Why Wal-Mart is surging
It's not just the low prices. They've made the shopping experience better, says retail expert Edward Weller
NEW YORK (Fortune) -- Wal-Mart, the world's largest retailer, reported unexpectedly strong sales Thursday, a bright spot in an otherwise gloomy retail market. U.S. same-store sales increased 5.1% compared to February 2008, not counting fuel sales. Fortune spoke with ThinkEquity analyst Edward Weller about Wal-Mart's results and the broader retail market. Excerpts:
Why is Wal-Mart (WMT, Fortune 500) doing so well?
It didn't happen overnight. Three or four years ago, they woke up and they realized that a lot of the criticism they were getting was justified...they've been working their tail off to improve their business for the last several years.
They're well known as a price leader and they're working real hard to reinforce the reality of it and tell people about it. But that's something they've always done - they're doing a better job of it. The stores are cleaner, the store personnel are cheerier, the checkouts are faster, the stores are easier to shop because there's less stuff in them. It's a big complex of things that creates momentum like this. It's not luck or just the environment.
What other changes has Wal-Mart made?
They've made an immense number of changes. They're more flexible about scheduling their people; they're treating their people better; they're giving them better benefits; they're doing a lot to improve morale in the store. They're cheerier, it's easier for them to maintain better-looking stores because they have less complex assortments to deal with and there's less stuff on the floor.
And of course there's the constant improvement of the technology of getting it from wherever it's made to wherever it's bought. They're getting a lot more efficient at that too. And that's not just to save costs - it's to be more responsive to what customers are buying.
What about other discount chains?
BJ's [Wholesale Club] is doing pretty well because their region [the East Coast] is good, because they've done a lot of improvement on some of their merchandise content. But they had an 8% [gain in comparable sales] excluding gasoline, and lower gasoline prices took that 8% to zero basically in the last month.
So even on paper, the discount retailers that seem to be doing well can't keep up with Wal-Mart?
Some of them are doing okay, but if you're selling furniture these days, and nobody's buying furniture - your sales are down 15%, let's say - it looks like you're not doing as well as Wal-Mart. But Wal-Mart might be down 15% in furniture too.
There's an interesting difference between Wal-Mart and Target (TGT, Fortune 500) now. It's not like Target fell asleep - Target has been improving through this entire period - but they're not improving as fast as Wal-Mart. It's kind of like everything has a second derivative. It feels hazy and weird because part of the reason is, it is hazy and weird.
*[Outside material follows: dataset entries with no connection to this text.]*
Cd₃H₉C₁₈S₃I₉O₁₆ (RT): ML-estimated volume per atom V₀ = 17.82 Å³ per atom
Note that the room-temperature ML-estimated average volume per atom of Ge₂Hg₆O₇ is 17.8 Å^3.
Property summary for Nd₄GdFe₃O₁₂: ML-estimated average volume per atom, 12.54 Å³.
IIRC the ML-estimated volume per atom of Tb₄Ge₂S₃O₇ is around 15.38 Å³.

# Machine-learning estimates (not calculations)

[ML-r²SCAN] LaPS4 [#142]: phonon free energy at 50 K = 45.1 meV atom⁻¹
[ML-r2SCAN+rVV10] RaBiBS4 [C2/m]: phonon free energy at 50 K = 42.5 meV atom⁻¹
[ML-r2SCAN+rVV10] BaGa2Te4 [#66]: phonon free energy at 50 K = 19.3 meV atom⁻¹
[ML-r2SCAN+rVV10] BrH2O2Tb [#11]: phonon free energy at 50 K = 135.4 meV atom⁻¹
[ML-r²SCAN] Cd2Ag3Ru9PtO18 [P4/mmm]: phonon free energy at 50 K = 62.4 meV atom⁻¹
[ML-r²SCAN] BiKO8Se2 [#2]: phonon free energy at 50 K = 65.5 meV atom⁻¹
[ML-r²SCAN] Ag2Sb2Th [#164]: phonon free energy at 50 K = 16.4 meV atom⁻¹
[ML-r²SCAN] ordered FrK2As1.5P0.5 [#1]: phonon free energy at 50 K = 16.7 meV atom⁻¹
[ML-r2SCAN+rVV10] As23Ba22Ga7Ti [#59]: phonon free energy at 50 K = 20.3 meV atom⁻¹
[ML-r2SCAN+rVV10] AuCl5S [#14]: phonon free energy at 50 K = 33.4 meV atom⁻¹
[ML-r2SCAN+rVV10] HfO4SSc2 [#166]: phonon free energy at 50 K = 63.7 meV atom⁻¹
[ML-r2SCAN+rVV10] CsGeH [#11]: phonon free energy at 50 K = 74.0 meV atom⁻¹
[ML-r²SCAN] NiO2 [#205]: phonon free energy at 50 K = 79.0 meV atom⁻¹
[ML-r²SCAN] Na2O3Pb [#193]: phonon free energy at 50 K = 50.8 meV atom⁻¹
[ML-r²SCAN] Ti2AlCr6Si3C [F-43m]: phonon free energy at 50 K = 56.1 meV atom⁻¹
[ML-r²SCAN] AgInTi [#216]: phonon free energy at 50 K = 26.5 meV atom⁻¹
[ML-r2SCAN+rVV10] In2Mg6MnS10 [#20]: phonon free energy at 50 K = 41.7 meV atom⁻¹
[ML-r²SCAN] F5ScZn [#2]: phonon free energy at 50 K = 49.8 meV atom⁻¹
[ML-r2SCAN+rVV10] CsHgLaTe3 [#63]: phonon free energy at 50 K = 12.2 meV atom⁻¹
[ML-r2SCAN+rVV10] H12MgO12P6Sn [#148]: phonon free energy at 50 K = 155.0 meV atom⁻¹
[ML-r²SCAN] HfMn2 [#166]: phonon free energy at 50 K = 32.1 meV atom⁻¹
[ML-r²SCAN] L21 Co2SnTa: phonon free energy at 50 K = 30.2 meV atom⁻¹
[ML-r2SCAN+rVV10] I8K3Rb3Sr [#166]: phonon free energy at 50 K = 10.4 meV atom⁻¹
[ML-r²SCAN] Ba3SrFe2O8 [Pm]: phonon free energy at 50 K = 49.5 meV atom⁻¹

What about the higher-end retailers?
When you go through a period like this, it's not exactly fashionable to carry an $1,800 handbag. It loses its social cachet under certain sets of circumstances, and we have those circumstances in place now. We're at a point now that unless those torn jeans came by those tears honestly, you're not supposed to wear them.
The high-end stores, particularly the Fifth Avenue high-end stores like Saks (SKS) - 18 months ago, the place was filled with people spending what appeared to them to be cheap dollars. Well, the dollar ain't so cheap now. So the fancy Manhattan stores get a very severe double-barrel hit: there's the lack of tourists on the one hand, and the fact that fancy, high-priced elegant designer stuff doesn't exactly have the same social cachet it did two years ago.
Where are those high-end shoppers going now?
You know that woman who bought three cashmere sweaters at Neiman Marcus last December a year ago? She can go shopping in her closet. She doesn't have to trade down to Target. She doesn't have to do anything - you have to replace the washing machine when it breaks and leaks all over the floor.
This is a particularly strange time with the high-end collapsing the way it's collapsing. Usually what happens is that everybody spends less. Or to put it another way, the people that bought at Neiman's slowed down a little bit and some of them continued to shop at Macy's (M, Fortune 500) and some of the people that shop at Macy's don't anymore or they trade down to Target and some of them trade down to Wal-Mart.
And some of them just trade out - they stop. So everyone tends to soften. Usually, they all soften simultaneously. But this time it looks like it's horrible at the upper end. So if you're in New York, it looks like the world is coming to an end. If you're in Kansas City, you go in and you pick up a couple pairs of Wranglers or Rustlers, because nobody buys Levi's in the middle of the country, and you did your shopping for the month.
Are we near a bottom?
Before economic activity starts to go up, it usually stops going down. I think we are now approaching that period for consumption.